Compose file with optional monitoring and profiling configs

This directory contains a docker-compose definition for an Ozone cluster with all components (including S3 Gateway and Recon).

There are two optional add-ons:

  • monitoring: adds Grafana, Jaeger and Prometheus services, and configures Ozone to work with them
  • profiling: allows sampling Ozone CPU/memory using async-profiler

How to start

TL;DR:

  1. single datanode:
    ./run.sh -d
    
  2. three datanodes for replication:
    export OZONE_REPLICATION_FACTOR=3
    ./run.sh -d
    

Basics

The cluster can be started with regular docker-compose up command. Use -d to start the cluster in the background.

You can change the number of datanodes to start using the --scale option. Eg. to start 3 datanodes: docker-compose up -d --scale datanode=3.

The cluster's replication factor (1 or 3) can be controlled by setting the OZONE_REPLICATION_FACTOR environment variable. It defaults to 1 to match the number of datanodes started by default, without the --scale option.

For convenience the run.sh script can be used to make sure the replication factor and the number of datanodes match. It also passes any additional arguments provided on the command-line (eg. -d) to docker-compose.

Add-ons

Monitoring and/or performance add-ons can be enabled via docker-compose's ability to use multiple compose files (by using the -f option repeatedly, or more easily by defining the COMPOSE_FILE environment variable):

# no COMPOSE_FILE var                                                  # => only Ozone
export COMPOSE_FILE=docker-compose.yaml:monitoring.yaml                # => add monitoring
export COMPOSE_FILE=docker-compose.yaml:profiling.yaml                 # => add profiling
export COMPOSE_FILE=docker-compose.yaml:monitoring.yaml:profiling.yaml # => add both

Once the variable is defined, Ozone cluster with add-ons can be started/scaled/stopped etc. using the same docker-compose commands as for the base cluster.

Load generator

Ozone comes with a load generator called Freon.

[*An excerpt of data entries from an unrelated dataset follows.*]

First-principles data

Calculations on CuZnW2O8 in No. 1 with r2SCAN+U yield a maximum on-site magnetic moment of 0.74 Bohr magnetons, a saturation magnetization of 0.00 T and a magnetic energy difference ΔE = E_other − EFM (lowest-energy other order) of -2 meV per magnetic atom.
Calculations on Cr23C6-type Fe23B6 with DFT-r2SCAN yield a maximum on-site magnetic moment of 3.08 Bohr magnetons, a saturation magnetization of 2.21 T, an unsigned degree of spin polarisation at EF of 40 % and a magnetic energy difference ΔE = E_other − EFM (lowest-energy other order) of 51 meV per magnetic atom. Measurements on Fe23B6 (Fm-3m) find a saturation magnetisation of 1.696 T.
Calculations on Mn3Co4Ge in No. 229 with DFT-r2SCAN yield a maximum on-site magnetic moment of 3.10 Bohr magnetons, a saturation magnetization of 1.65 T, an unsigned degree of spin polarisation at EF of 93 % and a magnetic energy difference ΔE = E_other − EFM (lowest-energy other order) of 80 meV per magnetic atom.
Calculations on Co2Se2ICl in Pmm2 with r2SCAN+rVV10 (remark: the magnetic order is undecided) yield a maximum on-site magnetic moment of 0.28 Bohr magnetons, a saturation magnetization of 0.00 T and a magnetic energy difference ΔE = E_other − EFM (lowest-energy other order) of -1 meV per magnetic atom.
Calculations on Na2Cu5Ge4O14 in P-1 with r2SCAN+U yield a maximum on-site magnetic moment of 0.70 Bohr magnetons, a saturation magnetization of 0.00 T and a magnetic energy difference ΔE = E_other − EFM (lowest-energy other order) of -19 meV per magnetic atom.
Calculations on Ba3CoO5 in I4/mcm with DFT-r2SCAN yield a maximum on-site magnetic moment of 2.91 Bohr magnetons, a saturation magnetization of 0.00 T and a magnetic energy difference ΔE = E_other − EFM (lowest-energy other order) of -2 meV per magnetic atom.
With DFT-r2SCAN, we obtain for MgCoNi in No. 38 a maximum on-site magnetic moment of 1.86 Bohr magnetons, a saturation magnetization of 0.59 T, an unsigned degree of spin polarisation at EF of 42 % and a magnetic energy difference ΔE = E_other − EFM (lowest-energy other order) of 20 meV per magnetic atom.
With DFT-r2SCAN, we obtain for Cr3AlB4 in No. 47 (remark: the magnetic order is undecided) a maximum on-site magnetic moment of 1.53 Bohr magnetons, a saturation magnetization of 0.00 T, an unsigned degree of spin polarisation at EF of 0.00 % and a magnetic energy difference ΔE = E_other − EFM (lowest-energy other order) of -1 meV per magnetic atom.
Calculations on MgMoF6 in No. 148 with DFT-r2SCAN (remark: the magnetic order is undecided) yield a maximum on-site magnetic moment of 1.10 Bohr magnetons, a saturation magnetization of 0.22 T and a magnetic energy difference ΔE = E_other − EFM (lowest-energy other order) of 1 meV per magnetic atom.
Calculations on V2Al in I4/mmm with DFT-r2SCAN (remark: the magnetic order is undecided) yield a maximum on-site magnetic moment of 0.68 Bohr magnetons, a saturation magnetization of 0.00 T, an unsigned degree of spin polarisation at EF of 0.00 % and a magnetic energy difference ΔE = E_other − EFM (lowest-energy other order) of -2 meV per magnetic atom.
With DFT-r2SCAN, we obtain for Sr3PuN4 in No. 42 a maximum on-site magnetic moment of 2.10 Bohr magnetons, a saturation magnetization of 0.17 T and a magnetic energy difference ΔE = E_other − EFM (lowest-energy other order) of 2 meV per magnetic atom.
Calculations on K2VTe3O12 in No. 166 with DFT-r2SCAN (remark: the magnetic order is undecided) yield a maximum on-site magnetic moment of 0.74 Bohr magnetons and a saturation magnetization of 0.05 T.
First-principles data

| Crystal | Symmetry | Case | Theory | Remark | lg D of the migrating defect in the [100] direction (a axis), D in cm² s⁻¹, 300 °C |
|---|---|---|---|---|---|
| monoclinic Mo3Al8 | C2/m | V_Al–V_Mo complex, beta = 101° | PBEsol + transition-state theory with r2SCAN vibrations | the same calculation in r2SCAN missed its lab check on diffusion in compounds; a lower path may exist; the path runs obliquely to this direction | -34.1 |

HSE run on perovskite holmium orthocobaltite finished: volume = 10 Å³ per atom; vs experimental value: volume 10.27 Å³/atom (diffraction)
HSE06+D3 run on K2CuGa3Se6 in C2/c finished: volume = 25 Å³ per atom; vs experimental value: volume 26.18 Å³/atom (293 K, diffraction)
rev-vdW-DF2 run on PtAs2 in Pa-3 finished: volume = 18 Å³ per atom; vs experimental value: volume 17.71 Å³/atom (diffraction)
vdW-DF-cx run on K2CuIn3Se6 in C2/c finished: volume = 29 Å³ per atom; vs experimental value: volume 28.88 Å³/atom (293 K, diffraction)
MS2 run on alpha-caesium antimony chloride in P321 finished: volume = 34 Å³ per atom; vs experimental value: volume 33.68 Å³/atom (diffraction)
r²SCAN+D3 run on B2 ScIr finished: volume = 16 Å³ per atom; vs experimental value: volume 16.48 Å³/atom (diffraction)
rev-vdW-DF2 run on Fe2SiO4 in Pnma finished: volume = 11 Å³ per atom; vs experimental value: volume 10.96 Å³/atom (296 K, diffraction)
BEEF-vdW run on AgBiP2Se6 in R-3 finished: volume = 29 Å³ per atom; vs experimental value: volume 25.30 Å³/atom (293 K, diffraction)
GGA-PBE run on demicheleite-(I) (bismuth thioiodide) (remark: it relaxed far from the starting structure) finished: volume = 35 Å³ per atom; vs experimental value: volume 29.62 Å³/atom (diffraction)
MACE-MPA-0 (a learned potential that was trained on PBE), at its own relaxed structure and not DFT's run on cubic strontium dichloride finished: volume = 29 Å³ per atom; vs experimental value: volume 28.30 Å³/atom (diffraction)
optB88-vdW run on hcp hafnium metal in P63/mmc finished: volume = 22 Å³ per atom; vs experimental value: volume 22.38 Å³/atom (diffraction)
revPBE run on alpha-TiAu finished: volume = 17 Å³ per atom; vs experimental value: TiAu (Pm-3m): volume 17.23 Å³/atom (diffraction)
optB88-vdW run on Lu5Si3 in P63/mcm finished: volume = 22 Å³ per atom; vs experimental value: volume 22.35 Å³/atom (diffraction)
revPBE run on Rb2In2(Te4O10)(TeO3)2 in P-1 finished: volume = 20 Å³ per atom; vs experimental value: volume 17.27 Å³/atom (298 K, diffraction)
r²SCAN0 run on C15 CaAl2 finished: volume = 21 Å³ per atom; vs experimental value: volume 21.49 Å³/atom (diffraction)
optB86b-vdW run on B19 TiPd finished: volume = 15 Å³ per atom; vs experimental value: TiPd (Pm-3m): volume 16.08 Å³/atom (diffraction)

Simulation summary

r2SCAN gives Li₂TlBr₂Cl in P-4m2 a G-modulus of 9.4 GPa and an elastic modulus (E) of 25 GPa.
r2SCAN+rVV10 predicts that TlPS₃ in Immm has a G-modulus of 12 GPa and an elastic modulus (E) of 31 GPa.
r2SCAN predicts that Th2Co2Al in C2/c has a G-modulus of 30 GPa and an elastic modulus (E) of 82 GPa.
PBE predicts that Gd₂ReB₆ in Pmma has a G-modulus of 167.6 GPa and an elastic modulus (E) of 391 GPa.
r2SCAN gives Cr₂SiB₂ in Pmmn a G-modulus of 188 GPa and an elastic modulus (E) of 446 GPa.
r2SCAN+rVV10 gives K₃₅PtF₃₉ in P4/m (spin-unpolarized) a G-modulus of 13.5 GPa and an elastic modulus (E) of 35.2 GPa.
r2SCAN gives CsTc₃Sb₅ in P6/mmm a G-modulus of 13 GPa and an elastic modulus (E) of 34 GPa.
r2SCAN+rVV10 predicts that PbSc₂Se₄ in Cmcm has a G-modulus of 30 GPa and an elastic modulus (E) of 79 GPa.
r2SCAN gives Ce₂O₂(CN₂) in P-3m1 a G-modulus of 21 GPa and an elastic modulus (E) of 59 GPa.
r2SCAN gives RhPtBi₃Sb in Cm a G-modulus of 15 GPa and an elastic modulus (E) of 39 GPa.
r2SCAN gives Rh₈Zn₅Te₅ in I4/m a G-modulus of 24 GPa and an elastic modulus (E) of 68 GPa.
r2SCAN+rVV10 predicts that potassium diiodoaurate(I) in I-42m has a G-modulus of 4 GPa and an elastic modulus (E) of 11 GPa.
r2SCAN gives LiCuO2 in C2/m a G-modulus of 49 GPa and an elastic modulus (E) of 125 GPa.
r2SCAN predicts that HgAu₂O₄ in I4₁/a has a G-modulus of 37 GPa and an elastic modulus (E) of 99 GPa.
PBE predicts that zircon-type terbium orthoarsenate has a G-modulus of 53.3 GPa and an elastic modulus (E) of 140 GPa.
r2SCAN gives MgCo6P4 in I4/mmm a G-modulus of 113.5 GPa and an elastic modulus (E) of 287 GPa.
Calculated properties

1. Si2H4O2SSe in Pc, under an applied pressure of 1 GPa: optB88-vdW (remark: doubtful: the k-points may have missed a band edge, or a crossing of bands) electron effective mass m* 0.93 m₀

Calculated properties

| Formula | Symmetry | System | Theory | Mean density of states in a window of roughly ±0.2 eV centred on EF [states/eV per atom] | Mean carrier speed at the Fermi energy [10⁵ m/s] |
|---|---|---|---|---|---|
| AuGeSb | P3m1 | with the lattice vectors of AuGeAs | DFT (PBEsol) | 0.368 | 12.23 |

First-principles data

| crystal | space group | case | method | result |
|---|---|---|---|---|
| TiCoRhSi | Cmme | 1 + 1 superlattice | vdW-DF-cx | net magnetic moment μ 0.03 μB/atom |
| Y2Co3RuSi4 | P-4m2 | - | HSE06 | net magnetic moment μ 0.08 μB/atom |
| Zr2CoNiGe2 | Pmc21 | 1 + 1 superlattice | PBEsol | DOS near EF (about ±0.4 eV) 0.683 states/eV per atom; arithmetic mean of the Voigt and Reuss shear moduli 90.01 GPa; Young's modulus (Voigt–Reuss–Hill average) 229.6 GPa; highest zone-center phonon frequency of the computed cell 288.5 cm⁻¹; isotropic Poisson ratio (VRH) 0.276; speed of sound (longitudinal, polycrystalline) 5.971 km s⁻¹ |
| Co2AsTe2 | - | freestanding sheet, 2L, parallel, top-layer Te over bottom-layer Co | r²SCAN+rVV10 | computed band-gap energy 0.00 eV |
PBE+D3(BJ) run on SrAu2 (#191) finished: lowest Γ-point phonon frequency excluding acoustic modes (imaginary reported as negative) = 51.58 cm-1
DFT (PBEsol) run on SnSi3CGe3 (#25) finished: calculated bandgap energy = 0.00 eV
WC run on ordered Ta0.5Nb0.5P (#156) finished: average electron speed at the Fermi level = 2.228 10⁵ m/s
DFT (PBEsol) run on Cd6S5Se (P-4m2) finished: lattice parameter along the a axis = 4.151 Å, unit cell dimension c = 17.58 Å, calculated density = 5.010 g cm⁻³, avg. NN distance rNN = 2.533 Å
DFT (PBE) run on TaW4CN4 (#187) finished: lattice parameter along the a axis = 2.905 Å, unit cell dimension c = 14.39 Å, calculated density = 15.54 g cm⁻³, avg. NN distance rNN = 2.201 Å, minimum distance from Ta to its nearest neighbors = 2.228 Å, distance from tantalum to the furthest atom in its first coordination sphere = 2.228 Å
DFT-LDA run on GaAl2As3 (#44) (remark: doubtful) finished: average electron effective mass = 0.32 m_e
DFT (PBEsol) run on HfSn3O8 (Pmmm) finished: mean atomic volume = 10.9 Å³ per atom
DFT-LDA run on Na6Cr2O8BrCl (P4mm) finished: E_form = -2.08 eV per atom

You can enter one of the containers (eg. SCM) and start a Freon test:

docker-compose exec scm bash
ozone freon ockg -n1000

You can also start two flavors of Freon as separate services, which allows scaling them up. Once all the datanodes are started, start Freon by adding its definition to COMPOSE_FILE and re-running the docker-compose up or run.sh command:

export COMPOSE_FILE="${COMPOSE_FILE}:freon-ockg.yaml"

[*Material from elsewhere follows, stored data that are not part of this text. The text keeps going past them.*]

First-principles data

HSE12 gives HfZrV₂Ge₂ (P4mm) a D(E) averaged from about 0.4 eV below to about 0.4 eV above EF of 0.297 states/eV per atom and an enthalpy of mixing ΔH_mix from the P4/nmm end members HfVGe and ZrVGe of -0.006 meV atom⁻¹.
BLYP predicts that Pb₄Bi₂O (I4/mmm) has a D(E) averaged from about 0.2 eV below to about 0.2 eV above EF of 0.260 states/eV per atom.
Calculated properties

Crystal  Symmetry  Case  Method  Remark  Result
CaYCdAg  F-43m  -  PBEsol  without LO-TO splitting  highest Γ-point phonon frequency 187 cm⁻¹
Ga3AlN2P2  P3m1  +1.5% uniaxial strain along [11-20]  PET-OMat-S (machine-learned potential)  -  energy difference ΔE with respect to the unstrained lattice 1.480 meV per atom; uniaxial normal stress (compression negative) 1.991 GPa
CuAgB₂S₂Se₂  C2, #5  biaxially strained by -1.6% in the (010) plane  LDA  -  computed bandgap energy 1.50 eV
CsK₂TlCl₄  P2/m, #10  biaxially strained by +0.8% in the (001) plane  PBEsol  -  computed smallest valence-to-conduction band gap at the same k-point 4.055 eV
LaLuY2O6  Pm  -  HSE06  -  computed bandgap energy 5.41 eV
WAu  Cmme, #67  in the NbAu lattice  r2SCAN  -  avg. NN distance rNN 2.836 Å; average distance from the W site to its 12 nearest neighbors 2.906 Å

docker-compose up -d --no-recreate --scale datanode=3
# OR
./run.sh -d

How to use

You can check the ozone web ui:

OzoneManager: http://localhost:9874 SCM: http://localhost:9876

Monitoring

  • Prometheus: follows a pull based approach where metrics are published on an HTTP endpoint. Metrics can be checked on Prometheus' web UI
  • Grafana: comes with two dashboards for Ozone
    • Ozone - Object Metrics
    • Ozone - RPC Metrics
  • Jaeger: collects distributed tracing information from Ozone, can be queried on the Jaeger web UI

Profiling

Start by hitting the /prof endpoint on the service to be profiled, eg. http://localhost:9876/prof for SCM. Detailed instructions can be found in the Hadoop wiki.